[patrick.pelissier@gmail.com: Fwd: Optimizing 1/x]

Tue Sep 13 23:30:42 CEST 2005

Paul Zimmermann wrote:
>    Well, I assume then that the benefits of such a method does *at least* 
>    pay-off. The next question would be how slower is the next fastest 
>    non-patented algorithm compared to HP's? Also, although I'm anything but 
>    a lawyer, I'd be surprised if law forbids using a patented algorithm for 
>    educational/non-profit purposes. So I assume that one could argue that 
>    making patch (with the said HP algorithm) available would benefit many 
>    and the burden of following the patent laws would be on the user, not 
>    the provider of the code.
> 
> Sorry, the HP patent only concerns division (y/x), not inversion (1/x).
> For division, I expect the next fastest non-patented algorithm to be
> about 10% to 20% slower. Also, it will use more memory.

Ok, I undertand that it's a division algorithm, but I though you had 
also experimented with inversion, no? If you have, I'm interested in 
knowing if there are substantial speed improvements over the current 
approach of creating an mpn from the the ui value of 1, and then 
dividing it with the divisor. May be even theoretically, you can give me 
some advise as if it is worth implementing an inversion algorithm. I 
expect to find some benefits from such an approach (a specialized path 
for inversion) but in practice there might be some hidden overhead that 
trashes the benefits, that's why I need advice before I dive in.

10-20% is not an astronomical difference. 10-20% variations are not 
unusual between CPU models and optimization parammeters. It's probably 
not even worth chasing a license. But how much more memory? Also 10-20% 
or much more?

> 
>    Have you considered making contributions with your implementation to GMP 
>    or seperate from GMP in form of patches to GMP?
> 
> When it will be finished, I'll submit my implementation to GMP.
> 

Great! Looking forward to it. Let me know if I can contribute with some 
of my idle cycles, mmm, time to the same cause. I can assembly-optimize 
pretty well. I'm actually currently playing with the AMD-64 port of the 
assembly modules. Will post a patch when my efforts start paying off.

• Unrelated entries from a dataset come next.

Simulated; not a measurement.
{"material": "amorphous SiO₂/largely crystalline HfO₂ with an oxide layer of 75% Mo and 25% Gd", "family": "dipole layers between amorphous silica and largely crystalline hafnia", "design": {"dopant": "Mo", "codopant": "Gd", "share": 25}, "added_cations_1e14_per_cm2": {"Gd": 1.81, "Mo": 5.44}, "method": "Learned potentials made this structure. NEP89 quenched the two films, and PET-MAD relaxed them, and then, with every mass set to 25 u, melted the middle of the stack at 5000 K, held it at 3200 K for 4.5 ps, cooled it to 1400 K in 9 ps and then to 100 K, and relaxed it. r²SCAN in VASP at 420 eV (PAW, Γ point, dipole correction) then relaxed it for up to 12 steps, towards 0.12 eV/Å. Atoms tagged 0 stayed where the potentials put them, and those tagged 2 moved as one body. A threshold shift is the vacuum step of a blank, which is the same stack with a layer of HfO₂, less this stack's. The learned potential is poor for open 4f shells, so it melted Y in place of Gd, and only the DFT relaxation tells the two apart. There Gd is trivalent, with its 4f electrons held in the core, so their levels are left out of the gap. Our DFT code has no PAW file of Eu, Gd or Yb with 4f in the core, so VASP calculated these cells. The undoped ones are our DFT code's.", "check_against_measurements": "This method missed its check: for six elements, differences between mean shifts were 0.32 V off, where 0.25 was allowed and predicting no change gives 0.44. That supports a large change's direction, and not its size. The other quantities are unchecked. Measured with Gd alone, in other stacks: about −0.35 V from a cap of unknown dose, though +0.11 V without the gate's silicon overlayer (Caraveo-Frescas et al., Applied Physics Letters, 2012). No measured shift was compared for Mo.", "limits": "There is no silicon channel, gate metal or fixed charge, and the layer was put at the interface by hand. The potentials have no explicit long-range electrostatics. PET-MAD's energies favour large dipoles more than r²SCAN's do, so it probably exaggerates differences between layers. The slab's free faces can set its gap. The melt's height is fixed by an assumed volume for each oxide, which the added thickness mostly repeats.", "note": "This is one small glass. Its step scatters from glass to glass by 0.6 to 1.2 V, depending on the layer, so only the mean of many is a prediction. A state's shares are of its weight inside VASP's PAW spheres, and another division would give other shares.", "zero_of_the_shifts": "The blank only adds HfO₂ to HfO₂, which should shift nothing, yet its vacuum step lies 0.26 ± 0.05 V from that of the stack with no layer, for an unknown cause. So the zero of these shifts is unsure by about that much, and those from the blank were mostly more negative than the measured ones.", "threshold_shift_of_all_cells_V": {"mean": -0.372, "standard_error": 0.076, "cells": 127, "mean_from_the_stack_with_no_layer": -0.111}, "r2SCAN": {"vacuum_step_hafnia_less_silica_eV": -0.633, "slab_gap_eV": 2.629, "highest_filled_state_shares": {"O": 0.94, "Si": 0.0, "Hf": 0.06, "Gd": 0.0, "Mo": 0.0}, "lowest_empty_state_shares": {"O": 0.26, "Si": 0.0, "Hf": 0.02, "Gd": 0.02, "Mo": 0.7}, "threshold_shift_V": -0.784, "largest_force_left_eV_per_angstrom": 0.308, "dopants": {"Gd": {"effective_coordination_number": 5.43, "oxygen_bond_angstrom": 2.259, "share_of_its_oxygens_on_Si": 0.15, "share_of_its_oxygens_on_Hf": 0.38}, "Mo": {"effective_coordination_number": 3.97, "oxygen_bond_angstrom": 1.786, "share_of_its_oxygens_on_Si": 0.17, "share_of_its_oxygens_on_Hf": 0.38}}, "Si_O_Si_bridges": 45, "oxygens_on_one_Si": 6, "O_O_bonds": 0}, "structure_from_the_learned_potentials": {"cell_angstrom": [10.5, 10.5, 31.0], "elements": "O O O O O O Si O O O O O Si Si O O Si O O Si O O Si Si O O O Si O Si Si O O O O O Si O O O Si O O Si Si Si O Si Si Si Si Si O O Si Si O O O O O Si O O Si O O O O O O O Hf O Hf Hf O Hf Hf Hf O Hf O O O O O O O Hf Hf O Hf Hf O O O O Hf O O O Hf O O O O Hf O O O O O Hf O O O Hf Hf Hf O Hf O O O Hf Hf O O O O O O O O O O Hf Hf O O O Hf O O O O O O O Gd O O O O Mo O Mo O O Mo O O O O O Mo Gd O Mo O O Mo", "tags": "11011101000011110100001111110101011001101010001011111001111110011000000121112121222212212121211121221121211211122111211112222122112212222121112211111111111111111111111111111", "positions_angstrom": [[9.195, 2.826, 11.673], [3.07, 0.201, 13.717], [5.738, 10.232, 6.579], [3.215, 1.129, 16.224], [1.331, 3.565, 11.53], [4.054, 0.702, 11.246], [6.43, 6.566, 7.808], [10.161, 7.161, 12.212], [1.25, 0.537, 7.692], [0.655, 1.933, 5.572], [3.642, 8.702, 7.018], [6.142, 5.999, 9.329], [5.252, 3.514, 12.791], [4.642, 6.09, 10.026], [10.06, 1.335, 9.378], [5.649, 10.229, 13.289], [0.728, 7.141, 8.208], [2.355, 2.026, 9.585], [9.621, 7.134, 5.662], [8.644, 1.46, 8.547], [10.139, 5.967, 7.966], [3.02, 0.403, 5.899], [2.601, 4.59, 11.456], [6.873, 10.04, 12.253], [6.514, 7.281, 13.35], [8.207, 9.23, 12.768], [0.956, 7.246, 9.832], [0.213, 2.563, 12.294], [0.461, 9.756, 5.467], [2.674, 10.411, 15.271], [0.999, 1.764, 8.729], [3.51, 4.913, 10.077], [2.16, 6.698, 7.556], [2.065, 6.057, 11.921], [6.496, 3.422, 11.714], [4.944, 6.432, 7.093], [1.363, 0.512, 6.076], [7.322, 0.938, 11.627], [6.131, 8.993, 11.22], [7.773, 0.113, 8.321], [3.207, 0.645, 9.839], [8.379, 9.39, 6.15], [5.762, 4.473, 14.031], [7.14, 9.61, 7.207], [4.124, 10.233, 6.957], [3.674, 7.267, 7.728], [4.902, 2.082, 13.379], [10.28, 2.947, 6.557], [1.12, 7.279, 11.467], [6.423, 7.472, 11.685], [0.879, 10.023, 11.276], [7.712, 2.442, 11.147], [0.104, 2.917, 13.842], [0.056, 8.493, 7.613], [9.87, 8.713, 6.16], [4.366, 0.65, 12.879], [9.906, 9.378, 10.868], [1.608, 8.744, 12.03], [3.813, 4.098, 12.394], [6.707, 9.626, 16.487], [0.236, 2.462, 16.836], [9.252, 5.818, 6.61], [8.962, 2.128, 7.095], [5.165, 6.478, 11.504], [9.068, 8.26, 11.737], [9.746, 4.379, 5.966], [3.961, 7.389, 9.323], [6.796, 8.162, 7.871], [7.65, 5.815, 7.015], [4.055, 0.388, 8.45], [0.745, 3.134, 7.872], [1.942, 10.135, 10.037], [5.226, 6.586, 24.003], [0.326, 4.486, 20.528], [6.791, 3.175, 18.049], [8.77, 5.546, 20.265], [5.225, 2.702, 25.476], [6.852, 8.281, 21.41], [3.476, 3.998, 25.106], [1.57, 0.272, 20.317], [1.726, 2.703, 25.479], [6.977, 9.25, 25.104], [10.476, 0.22, 23.718], [6.976, 2.749, 23.522], [5.213, 9.321, 21.353], [5.228, 7.955, 25.474], [5.226, 10.395, 25.528], [5.462, 2.088, 16.99], [3.474, 2.748, 23.522], [1.786, 5.788, 20.138], [3.476, 9.249, 25.104], [8.575, 9.372, 21.504], [6.974, 3.999, 25.106], [10.32, 2.825, 21.459], [1.592, 0.291, 18.103], [7.038, 4.414, 19.678], [3.476, 0.221, 23.714], [3.101, 1.467, 19.699], [8.724, 6.585, 24.004], [10.479, 7.999, 23.518], [1.699, 6.863, 21.82], [8.651, 1.489, 21.798], [10.476, 9.246, 25.105], [5.086, 2.573, 19.352], [3.477, 5.471, 23.717], [3.114, 9.005, 15.839], [5.358, 1.559, 21.886], [1.726, 6.585, 24.002], [10.43, 1.599, 19.897], [8.602, 4.015, 21.592], [5.332, 7.715, 17.891], [8.726, 7.954, 25.475], [8.726, 10.396, 25.533], [6.928, 2.806, 21.267], [0.002, 6.063, 16.02], [2.809, 9.272, 19.764], [10.477, 2.746, 23.524], [8.787, 0.294, 19.98], [10.415, 8.275, 21.427], [3.796, 2.658, 21.215], [9.288, 0.196, 17.649], [5.227, 1.336, 24.004], [3.477, 7.998, 23.519], [1.726, 5.144, 25.529], [5.226, 5.145, 25.531], [5.249, 5.562, 20.232], [1.726, 1.335, 24.006], [8.727, 2.704, 25.479], [5.368, 4.103, 21.596], [9.418, 5.296, 18.297], [8.722, 5.144, 25.532], [6.974, 5.471, 23.716], [1.631, 9.461, 21.894], [6.98, 7.999, 23.518], [1.726, 7.953, 25.473], [6.978, 0.223, 23.716], [1.727, 10.394, 25.532], [3.502, 8.34, 21.41], [10.475, 3.999, 25.108], [2.068, 5.921, 18.01], [8.845, 6.821, 21.873], [3.211, 4.428, 20.364], [8.728, 1.336, 24.007], [10.474, 5.471, 23.718], [0.837, 8.156, 17.577], [3.399, 4.964, 15.66], [2.792, 3.128, 17.691], [1.75, 1.837, 21.818], [5.001, 4.931, 18.047], [8.58, 7.751, 17.388], [9.744, 3.963, 15.513], [7.621, 1.904, 19.416], [7.232, 9.465, 19.275], [7.013, 6.834, 19.974], [8.481, 5.372, 14.178], [10.155, 6.847, 17.543], [7.901, 3.536, 16.51], [6.855, 5.875, 14.452], [0.97, 0.04, 15.398], [4.518, 10.296, 18.127], [0.319, 0.729, 16.985], [7.733, 2.422, 9.519], [6.668, 6.444, 16.035], [3.628, 6.907, 19.88], [7.927, 7.252, 11.103], [5.224, 6.809, 21.884], [3.341, 4.741, 17.331], [3.127, 8.356, 17.869], [0.668, 0.977, 11.989], [4.07, 1.439, 17.946], [10.455, 6.954, 19.774], [10.432, 9.598, 19.894], [6.87, 8.536, 17.742]]}, "structure_after_r2SCAN": {"cell_angstrom": [10.5, 10.5, 31.0], "elements": "O O O O O O Si O O O O O Si Si O O Si O O Si O O Si Si O O O Si O Si Si O O O O O Si O O O Si O O Si Si Si O Si Si Si Si Si O O Si Si O O O O O Si O O Si O O O O O O O Hf O Hf Hf O Hf Hf Hf O Hf O O O O O O O Hf Hf O Hf Hf O O O O Hf O O O Hf O O O O Hf O O O O O Hf O O O Hf Hf Hf O Hf O O O Hf Hf O O O O O O O O O O Hf Hf O O O Hf O O O O O O O Gd O O O O Mo O Mo O O Mo O O O O O Mo Gd O Mo O O Mo", "tags": "11011101000011110100001111110101011001101010001011111001111110011000000121112121222212212121211121221121211211122111211112222122112212222121112211111111111111111111111111111", "positions_angstrom": [[9.396, 2.864, 11.676], [3.258, 0.065, 13.591], [5.738, 10.232, 6.579], [3.605, 0.888, 16.079], [1.586, 3.523, 11.664], [4.188, 0.761, 11.193], [6.43, 6.566, 7.808], [10.229, 7.144, 12.202], [1.25, 0.537, 7.692], [0.655, 1.933, 5.572], [3.642, 8.702, 7.018], [6.142, 5.999, 9.329], [5.45, 3.558, 12.862], [4.687, 6.138, 10.066], [10.068, 1.313, 9.364], [5.863, 10.373, 13.309], [0.728, 7.141, 8.208], [2.35, 2.014, 9.591], [9.621, 7.134, 5.662], [8.644, 1.46, 8.547], [10.139, 5.967, 7.966], [3.02, 0.403, 5.899], [2.785, 4.616, 11.574], [7.064, 10.079, 12.278], [6.88, 7.086, 13.308], [8.363, 9.215, 12.777], [0.983, 7.227, 9.833], [0.396, 2.538, 12.334], [0.461, 9.756, 5.467], [3.056, 10.146, 15.149], [0.999, 1.764, 8.729], [3.622, 4.907, 10.158], [2.16, 6.698, 7.556], [2.154, 6.069, 11.948], [6.663, 3.399, 11.753], [4.944, 6.432, 7.093], [1.363, 0.512, 6.076], [7.574, 0.937, 11.612], [6.249, 9.022, 11.311], [7.773, 0.113, 8.321], [3.256, 0.666, 9.845], [8.379, 9.39, 6.15], [6.19, 4.357, 14.104], [7.14, 9.61, 7.207], [4.124, 10.233, 6.957], [3.674, 7.267, 7.728], [4.907, 2.143, 13.361], [10.28, 2.947, 6.557], [1.192, 7.257, 11.466], [6.573, 7.477, 11.699], [0.982, 10.001, 11.282], [7.9, 2.466, 11.171], [0.33, 2.795, 13.895], [0.056, 8.493, 7.613], [9.87, 8.713, 6.16], [4.523, 0.68, 12.818], [10.012, 9.384, 10.842], [1.676, 8.717, 12.042], [4.066, 4.325, 12.529], [7.468, 9.287, 16.484], [0.765, 2.146, 16.846], [9.252, 5.818, 6.61], [8.962, 2.128, 7.095], [5.241, 6.598, 11.511], [9.178, 8.263, 11.695], [9.746, 4.379, 5.966], [3.961, 7.389, 9.323], [6.796, 8.162, 7.871], [7.65, 5.815, 7.015], [4.055, 0.388, 8.45], [0.745, 3.134, 7.872], [2.05, 10.103, 10.056], [6.015, 6.163, 23.86], [1.098, 4.109, 20.405], [7.386, 2.745, 18.028], [9.537, 5.147, 20.09], [6.014, 2.279, 25.333], [7.637, 7.861, 21.286], [4.264, 3.575, 24.963], [2.315, -0.1, 20.196], [2.515, 2.28, 25.336], [7.766, 8.826, 24.961], [11.265, -0.204, 23.575], [7.764, 2.326, 23.379], [6.011, 8.912, 21.309], [6.017, 7.531, 25.331], [6.014, 9.972, 25.385], [5.97, 1.947, 16.793], [4.262, 2.324, 23.378], [2.538, 5.43, 20.046], [4.265, 8.826, 24.961], [9.345, 8.967, 21.438], [7.762, 3.575, 24.963], [11.094, 2.454, 21.33], [2.201, -0.09, 18.012], [7.771, 4.025, 19.562], [4.265, -0.202, 23.571], [3.664, 1.275, 19.444], [9.512, 6.162, 23.861], [11.268, 7.576, 23.375], [2.46, 6.471, 21.72], [9.438, 1.106, 21.71], [11.265, 8.823, 24.962], [5.706, 2.261, 19.203], [4.266, 5.048, 23.574], [3.636, 8.771, 15.65], [6.104, 1.184, 21.732], [2.514, 6.162, 23.859], [11.143, 1.235, 19.781], [9.384, 3.628, 21.42], [5.988, 7.477, 17.905], [9.515, 7.53, 25.332], [9.514, 9.972, 25.39], [7.692, 2.435, 21.204], [0.743, 5.933, 15.879], [3.71, 9.06, 19.677], [11.265, 2.323, 23.381], [9.508, -0.085, 19.934], [11.171, 7.89, 21.326], [4.55, 2.288, 21.046], [9.854, -0.148, 17.69], [6.016, 0.912, 23.86], [4.266, 7.575, 23.376], [2.514, 4.721, 25.386], [6.014, 4.722, 25.388], [5.987, 5.19, 20.111], [2.514, 0.912, 23.863], [9.516, 2.281, 25.336], [6.12, 3.711, 21.455], [10.241, 4.919, 18.096], [9.511, 4.721, 25.389], [7.763, 5.048, 23.573], [2.402, 9.054, 21.754], [7.768, 7.576, 23.375], [2.514, 7.53, 25.33], [7.767, -0.2, 23.573], [2.515, 9.971, 25.388], [4.28, 7.991, 21.297], [11.264, 3.576, 24.965], [2.741, 5.708, 17.94], [9.611, 6.398, 21.72], [3.968, 4.091, 20.272], [9.516, 0.913, 23.864], [11.262, 5.048, 23.575], [1.546, 7.956, 17.543], [4.124, 5.085, 15.575], [3.419, 3.007, 17.386], [2.521, 1.43, 21.686], [5.715, 4.69, 17.966], [9.347, 7.433, 17.376], [10.273, 3.832, 15.712], [8.258, 1.475, 19.383], [7.956, 9.065, 19.256], [7.795, 6.447, 19.794], [8.957, 5.2, 14.166], [10.944, 6.591, 17.467], [8.379, 3.314, 16.485], [7.353, 5.738, 14.452], [1.363, -0.304, 15.374], [5.144, 10.104, 17.825], [0.863, 0.416, 16.992], [7.813, 2.465, 9.54], [7.312, 6.4, 16.028], [4.356, 6.577, 19.794], [8.035, 7.313, 10.981], [6.033, 6.403, 21.748], [4.062, 4.612, 17.206], [3.825, 8.139, 17.725], [0.793, 0.96, 11.972], [4.598, 1.222, 17.708], [11.216, 6.583, 19.66], [11.178, 9.242, 19.835], [7.591, 8.151, 17.711]]}, "run_times": ["melt and quench of 2 cells with the learned potential PET-MAD, 64 runs (173 atoms): 2,677 to 6,083 s each on 4 vCPUs (AMD EPYC, Intel Xeon).", "r²SCAN relaxation in VASP, 128 runs (173 atoms): 1,698 to 10,120 s each on 16 vCPUs (AMD EPYC, Intel Xeon).", "HSE06 single point in VASP, 4 runs (173 atoms): 1,449 to 2,208 s each on 16 vCPUs (AMD EPYC, Intel Xeon)."]}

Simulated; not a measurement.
{"film": "amorphous In–Ga–Zn oxide (In:Ga:Zn = 5:1:3)", "defect": "a proton", "series": "Protons in whole cells of amorphous In–Ga–Zn oxides, from film to film", "method": "Plane-wave PAW DFT in our DFT code, at the one k-point (¼, ¼, ¼) and at the film's own fixed lattice. r²SCAN found the structures, with the middle of a smooth cutoff at 330 eV in the searches and then at 540 eV. HSE06, DD-PBE0 and HISS are single points at those structures, at 510 eV. DD-PBE0 has 1/ε∞ = 0.255 of exact exchange, by the film's calculated ε∞, and HISS is a double range-separated hybrid. An even number of electrons was relaxed without spin, and then tested for a lower magnetic state in r²SCAN, but not in the hybrids. \"HSE06, relaxed\" has each structure converged again in HSE06. The search alone was at the k-point (½, ½, ½). A site is named by the metals about its O in the perfect film. The proton was relaxed from three starts on every O, and from more on the lower ones, with no anneal of the film. The hydride was relaxed in holes throughout the cell, and again about the lowest. A minimum or a hop wasn't kept if its atoms that move over 0.5 Å are 20 or more, and form a chain across the cell, and so join their own images. A glass can relax for good when it's disturbed. So at low or limiting minima the defect was undone and the film relaxed, and any gain of over 0.05 eV was added back there, and at each minimum that is nearer to that film than to the first. That test can miss a gain, so a low site may still owe some of its depth to one. It can also find a gain that a form hadn't taken, which puts that form too high. At −1, H was also searched throughout the cell as a hydroxyl beside two electrons that metals trap, mostly by drawing two metals together as the O between them made way. That search was at (¼, ¼, ¼), and passed over any form whose undoing left the glass itself lower. Each such form has its own correction for images. It had no hops, so how fast it arises is unknown. Hops between those minima were then tried in rounds, the likeliest to carry the flow first, by nudged elastic bands or from guessed saddles, and each saddle was converged and relaxed down both sides. It gets the lesser of their gains, and lies no lower than either. A converged elastic band also joins its own ends, at its top, and a low one that failed to was run longer, with twice the images. The long-range barrier is the top of the lowest way that was found from a site to its own periodic image, over the cell's lowest site, without the zero-point energy. The diffusivity D is that of one defect in equilibrium on the whole periodic network, as the mean of three axes. The search aims at the lowest way in any direction, so D is often that of one channel, which repeats from cell to cell. Rates are from harmonic transition-state theory with quantum modes, times Skodje and Truhlar's tunnelling factor for a parabolic barrier. A prefactor is the rate over exp(−barrier/kT), so it includes the zero-point energy, which the barrier leaves out. Every method's rate has r²SCAN's prefactor, in which any other mode within 15 cm⁻¹ of zero counts as 15. The modes are the whole cell's, at the search's settings. A site's share of the time includes its vibrations' free energy, and a rate from the lowest site counts only for that site's share. Only the sites and saddles that matter most were converged at 540 eV, and have their own hybrids and modes. The rest keep the search's energies, moved as those moved on average, though a hybrid can reorder them by a few tenths of an eV. A missed hop would make D too low, and a missed deeper site too high. A real film also has rarer and deeper sites than one cell, and other defects that trap, so fewer defects should move more slowly there. A formation energy has the Fermi level at the same method's conduction edge, with the atoms at rest, counts O from ½O₂ and H from ½H₂, and has Kumagai and Oba's correction for a charge's images, as the mean over the cell's converged structures at that charge. The level is the Fermi level at which the lowest forms that were found at the two charges tie, wherever they lie in the cell. It's counted from that edge, so one in the gap is negative. D at the edge is for the Fermi level at the conduction edge, if the proton freely becomes the cell's lowest hydride or, where that was searched, its lowest hydroxyl beside two trapped electrons, which are assumed not to move. It counts H's own three modes in each. A hydride can in fact hop, which may raise it by several decades where the (+1/−1) level is in the gap, while a lower form at −1 would lower it. In, Ga and Zn count as bonded to O within 2.65, 2.35 and 2.5 Å, and to H within 2.45, 2.2 and 2.25. A bond to O is broken or made if it passes that by 0.15 Å on both sides.", "film's_making": "The film is modelled by 6 cubic, periodic and stoichiometric cells of 168 atoms, with no surface and no hydrogen of their own. A learned potential cooled each from a melt, at 10 K/ps from 1,900 to 700 K, at no pressure. 2 more of this film's cells were dropped for beginning to crystallise. r²SCAN relaxed the cells to zero pressure, though a cube keeps a shear stress of about 1 GPa, and aged them: it put a vacancy (neutral, and +2) or a proton at each O, or a hydride beside each metal atom, relaxed, undid that and relaxed again, and kept any form that was over 0.04 eV lower with no O–O or metal–metal bond. A wider search can still find lower ones. A sputtered or ALD film isn't made so, and its structure may differ.", "known_errors": "In six cells of different compositions, r²SCAN's search went on with more starts at every O and about 70% more hops. That moved the barrier by at most 0.04 eV (3%), and D at 300 °C by at most 0.4 of a decade. An anneal by a learned potential, of 32 ps at up to 900 K, then led to a deeper site in two, by 0.12 and 0.18 eV (9 and 15% of the barrier, and about a decade in D), or in all six, by up to 0.5, if changes that span the cell count. In 14 cells the lowest site and the two weightiest saddles were converged again in a cell eight times as large, in r²SCAN at the lower cutoff and with no new search. The heights of 27 saddles moved by 0.12 eV (root mean square; 9% of the mean barrier), and by up to 0.3, while 1 didn't converge. None of those cells was of lowered density. The remaining tests were of single hops in such films. At the full cutoff and with opposite finite differences, 12 hops' r²SCAN prefactors moved by 0.08 of a decade (root mean square; 20%), but the harmonic approximation itself wasn't tested. At the same structures, 31 r²SCAN barriers differed in VASP by 0.05 eV (root mean square; 6%). Against the RPA at the same structures, 36 barriers of defects with H were on average 12% lower in 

0.5, 0.4369], ["C", 0.3333, 0.8333, 0.4369], ["C", 0.1667, 1.0, 0.4369], ["C", 0.3333, 0.3333, 0.4369], ["C", 0.5, 0.6667, 0.4369], ["C", 0.5, 0.1667, 0.4369], ["C", 0.6667, 0.5, 0.4369], ["C", 0.8333, 0.8333, 0.4369], ["C", 0.6667, 1.0, 0.4369], ["C", 0.8333, 0.3333, 0.4369], ["C", 0.0, 0.6667, 0.4369], ["C", 0.0, 0.1667, 0.4369], ["Si", 0.1667, 0.5, 0.4028], ["Si", 0.3333, 0.8333, 0.4028], ["Si", 0.1667, 1.0, 0.4028], ["Si", 0.3333, 0.3333, 0.4028], ["Si", 0.5, 0.6667, 0.4028], ["Si", 0.5, 0.1667, 0.4028], ["Si", 0.6667, 0.5, 0.4028], ["Si", 0.8333, 0.8333, 0.4028], ["Si", 0.6667, 1.0, 0.4028], ["Si", 0.8333, 0.3333, 0.4028], ["Si", 0.0, 0.6667, 0.4028], ["Si", 0.0, 0.1667, 0.4028], ["C", 0.1667, 0.6667, 0.3914], ["C", 0.3333, 0.0, 0.3914], ["C", 0.1667, 0.1667, 0.3914], ["C", 0.3333, 0.5, 0.3914], ["C", 0.5, 0.8333, 0.3914], ["C", 0.5, 0.3333, 0.3914], ["C", 0.6667, 0.6667, 0.3914], ["C", 0.8333, 0.0, 0.3914], ["C", 0.6667, 0.1667, 0.3914], ["C", 0.8333, 0.5, 0.3914], ["C", 0.0, 0.8333, 0.3914], ["C", 0.0, 0.3333, 0.3914], ["Si", 0.1667, 0.6667, 0.3574], ["Si", 0.3333, 0.0, 0.3574], ["Si", 0.1667, 0.1667, 0.3574], ["Si", 0.3333, 0.5, 0.3574], ["Si", 0.5, 0.8333, 0.3574], ["Si", 0.5, 0.3333, 0.3574], ["Si", 0.6667, 0.6667, 0.3574], ["Si", 0.8333, 0.0, 0.3574], ["Si", 0.6667, 0.1667, 0.3574], ["Si", 0.8333, 0.5, 0.3574], ["Si", 0.0, 0.8333, 0.3574], ["Si", 0.0, 0.3333, 0.3574], ["C", 1.0, 0.5, 0.3462], ["C", 0.1667, 0.8333, 0.3462], ["C", 0.0, 0.0, 0.3462], ["C", 0.1667, 0.3333, 0.3462], ["C", 0.3333, 0.6667, 0.3462], ["C", 0.3333, 0.1667, 0.3462], ["C", 0.5, 0.5, 0.3462], ["C", 0.6667, 0.8333, 0.3462], ["C", 0.5, 1.0, 0.3462], ["C", 0.6667, 0.3333, 0.3462], ["C", 0.8333, 0.6667, 0.3462], ["C", 0.8333, 0.1667, 0.3462], ["Si", 1.0, 0.5, 0.3121], ["Si", 0.1667, 0.8333, 0.3121], ["Si", 0.0, 0.0, 0.3121], ["Si", 0.1667, 0.3333, 0.3121], ["Si", 0.3333, 0.6667, 0.3121], ["Si", 0.3333, 0.1667, 0.3121], ["Si", 0.5, 0.5, 0.3121], ["Si", 0.6667, 0.8333, 0.3121], ["Si", 0.5, 1.0, 0.3121], ["Si",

>    Out of curiosity, how much faster is the HP algorithm compared to the 
>    current GMP division implementation. I assume it's sub linear (or is it 
>    not?), but in practice is it close to log2(n) + C? Its complexity is 
>    probably a function in the multiplication algorithm's complexity.
> 
>    -Ash
> 
> The current GMP division uses a recursive algorithm for large operands,
> with complexity O(M(n) log(n)), whereas Newton's division has complexity
> O(M(n)), so we can expect a more-than-constant speedup once Newton's division
> is in GMP.
> 

A substantial gain, I'd say. So basically we will be left with the Mul 
complexity, which floats at about (IIRC) O(n^1.125) for numbers with 
larger-than-fft-threshold bits.

> Paul
> 
>